What an era it has become in which to be teaching. At present nearly all our students are young people who have been born in the shadow of possible nuclear annihilation and raised with the practical assumption that they might not be allowed to live out their full natural lives. Then, during the 1989-1990 academic year, everything changes—or at least to the extent that the adversary always assumed to be ready to push that nuclear button is no longer there. In terms of a sudden void, this transformation may come to equal the Death of God breakthrough of one hundred years ago.

What an era to be reading about Jerzy Kosinski, the novelist who built his entire reputation on the fact that he could only be a creative writer in America because, in postwar Poland, a cage of words had been placed around him by the most powerful writer of his time: Joseph Stalin. In Words in Search of Victims, Paul R. Lilly, Jr., faces a similar challenge: not that Kosinski's premise has dissolved (as now it may well have, forcing him to search for a new one), but that as Lilly was conducting his own research into Kosinski's elaborately reasoned persona as an author the whole fabrication came crashing down like a house of cards, thanks to investigative journalism by The Nation and The Village Voice and a resultant press war in which Jerzy Kosinski's reputation became as much a pawn as a higher cause. [End Page 245]

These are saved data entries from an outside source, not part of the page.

Computed values

Calculations on Na₃BrI₂ (Cc, monoclinic) (ordered, space group P1, 56% unlike pairs) with PBEsol+D3(BJ) (remark: doubtful: it includes the strain energy of another functional's geometry) yield a heat of formation of -1.62 eV atom⁻¹.
With DFT-HSE06, we obtain for Li2GeI4 (I4/mmm) (remark: doubtful: it includes the strain energy of another functional's geometry) a heat of formation of -0.75 eV atom⁻¹.
With vdW-DF-cx, we obtain for TiNbSb (P4/nmm, tetragonal) a heat of formation of -0.30 eV atom⁻¹.
With DFT-PBEsol, we obtain for Ba₂Mo₂NO₅ (P4/mmm, tetragonal) a heat of formation of -2.29 eV atom⁻¹.
With SOGGA, we obtain for PdCo₃B₂ (Fmm2, orthorhombic) (remark: doubtful: it includes the strain energy of another functional's geometry) a heat of formation of -0.17 eV atom⁻¹.
Calculations on Cd2Hg3Se5 (R3m) with BEEF-vdW yield a heat of formation of -0.30 eV atom⁻¹.
With PET-OMAD-S (machine-learned potential), we obtain for Ba₃Al₂In₄ (C2/m, monoclinic) a heat of formation of -0.38 eV atom⁻¹.
With DFT-r2SCAN, we obtain for HfSn₇B₄N₄ (Cm, monoclinic) a heat of formation of 0.21 eV atom⁻¹.
With BEEF-vdW, we obtain for Ti₂PtNiCu₂Al₂ (P4̄m2, tetragonal) a heat of formation of -0.57 eV atom⁻¹.
Calculations on NbIr₃ (P6₃/mmc, hexagonal) with BEEF-vdW yield a heat of formation of -0.62 eV atom⁻¹.
With MS0, we obtain for PdNi₂AuIn₂ (Cmmm, orthorhombic) (remark: doubtful: it includes the strain energy of another functional's geometry) a heat of formation of -0.12 eV atom⁻¹.
With DFT (LDA), we obtain for NiAuSn₈ (C222, orthorhombic) (remark: doubtful: it includes the strain energy of another functional's geometry) a heat of formation of -0.12 eV atom⁻¹.
With MACE-MPA-0 (machine-learned potential), we obtain for Co₃Ge (Fm3̄m, cubic) a heat of formation of -0.05 eV atom⁻¹.
With vdW-DF2, we obtain for AgSb₂F₁₂ (P1̄, triclinic) a heat of formation of -2.12 eV atom⁻¹.
Calculations on InAsO4 (P21/c) with SevenNet-l3i5 (machine-learned potential) yield a heat of formation of -1.30 eV atom⁻¹. Experiment gives InAsO4 (phase not stated) a formation enthalpy of -233.8 kcal/mol (298 K).
Calculations on La3Hg3Bi4 (I-43d) with DFT-r2SCAN yield a heat of formation of -0.62 eV atom⁻¹.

The test of Lilly's study, then, is to see how well it accommodates the Kosinski who emerges from this investigation (which debated the autobiographical basis for his fiction) and who now, if he wishes to continue, must write in an emphatically post-Cold War climate. The first point is one that Lilly handles with admirable candor, for unlike some Kosinski scholars who find themselves being apologists rather than critics, he cites the full historical record and undertakes a minimal amount of rationalization in weighing the evidence. The second point, however, is tougher, all the more so because it should occur to both the subject and the scholar that the conditions generating Kosinski's narratives might change. That some amount of change may be on the horizon is evident from the weakness of Kosinski's later works. Lilly catches this weakness and explains it in a way that keeps these novels (Passion Play and Pinball) within the canon: as the author loses his formerly tight control of words, plot takes over the force of his narrative and ends up controlling him.

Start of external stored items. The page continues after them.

Computed values

With r²SCAN, we obtain for Dy2O2(CN2) in P-3m1 an ω_max of 2230 cm^-1, an ωLO,max at Γ of 2230 cm^-1, an arithmetic mean of the phonon frequencies of 453 cm^-1, a Debye temp. (from avg. phonon frequency) of 869 K, a width of the widest forbidden frequency range between phonon bands of 718 cm^-1 and a zero-point energy of 84.3 meV/atom.

Experiment gives AgGaSe2 (chalcopyrite, I-42d) a Debye temperature of 156 K. With r2SCAN+rVV10, we obtain for tetragonal AGSe (AgGaSe₂) in P4̄m2 an ω_max of 285 cm^-1, an ωLO,max at Γ of 285 cm^-1, an arithmetic mean of the phonon frequencies of 139 cm^-1, a Debye temp. (from avg. phonon frequency) of 266 K, a width of the widest forbidden frequency range between phonon bands of 19 cm^-1 and a zero-point energy of 25.8 meV/atom.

Simulation summary

* gallium arsenide, boron–oxygen defect pair (B_Ga–O_As), most stable configuration of each charge state: HSE06 change in defect formation energy at -1.5% volumetric strain under hydrostatic deformation, charge state +1, Fermi level at the VBM -52 meV, change in defect formation energy at +1.5% volumetric strain under hydrostatic deformation, charge state +1, Fermi level at the VBM 32 meV, ΔEf at -2% biaxial strain in the (001) plane, lowest-energy defect orientation, q = +1, EF = E_VBM -194 meV, ΔEf at +2% biaxial strain in the (001) plane, lowest-energy defect orientation, q = +1, EF = E_VBM 80 meV, E_form(ε = -1%) − E_form(ε = 0), uniaxial σ ∥ [110], q = +1, EF = EV, lowest-energy orientation -12 meV, E_form(ε = +1%) − E_form(ε = 0), uniaxial σ ∥ [110], q = +1, EF = EV, lowest-energy orientation 1 meV
* CaF2-type cobalt disilicide, tantalum incorporated on the cobalt sublattice (Ta_Co): PBEsol (remark: not checked against measurements) formation energy change ΔE_form for a -1.5% hydrostatic change in cell volume 231 meV, formation energy change ΔE_form for a +1.5% hydrostatic change in cell volume -225 meV, formation energy relative to the unstrained crystal at -2% biaxial strain in the (001) plane, most stable orientation -24 meV, formation energy relative to the unstrained crystal at +2% biaxial strain in the (001) plane, most stable orientation -721 meV, formation energy at -1% strain under [100] uniaxial stress relative to the unstrained crystal, energetically most favourable orientation -125 meV, formation energy at +1% strain under [100] uniaxial stress relative to the unstrained crystal, energetically most favourable orientation -115 meV
* sapphire (aluminum oxide), silicon–vacancy defect pair (Si_Al–V_Al), most stable configuration of each charge state: HSE06 (remark: the supercell may bias an open shell's anisotropy; not checked against measurements) change in defect formation energy at -1.5% volumetric strain under hydrostatic deformation, charge state -1, Fermi level at the VBM -10 meV, change in defect formation energy at +1.5% volumetric strain under hydrostatic deformation, charge state -1, Fermi level at the VBM -6 meV, formation enthalpy change of the defect in charge state -1 with -2%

What Words in Search of Victims records, then, is the slow but steady deterioration of what was once an important writer. In 1988, while Lilly's study was in press, Kosinski's ninth novel appeared. The Hermit of 69th Street: The Working Papers of Norbert Kosky does indeed take the turn Lilly suggests. An almost total word salad of arcane references and personal neologisms, the novel's plot is virtually indecipherable amid the thick layer of words. But are those words so eminently controlled, as they were in The Painted Bird and Steps? Answering this question will be the next item for Kosinksi scholars to debate.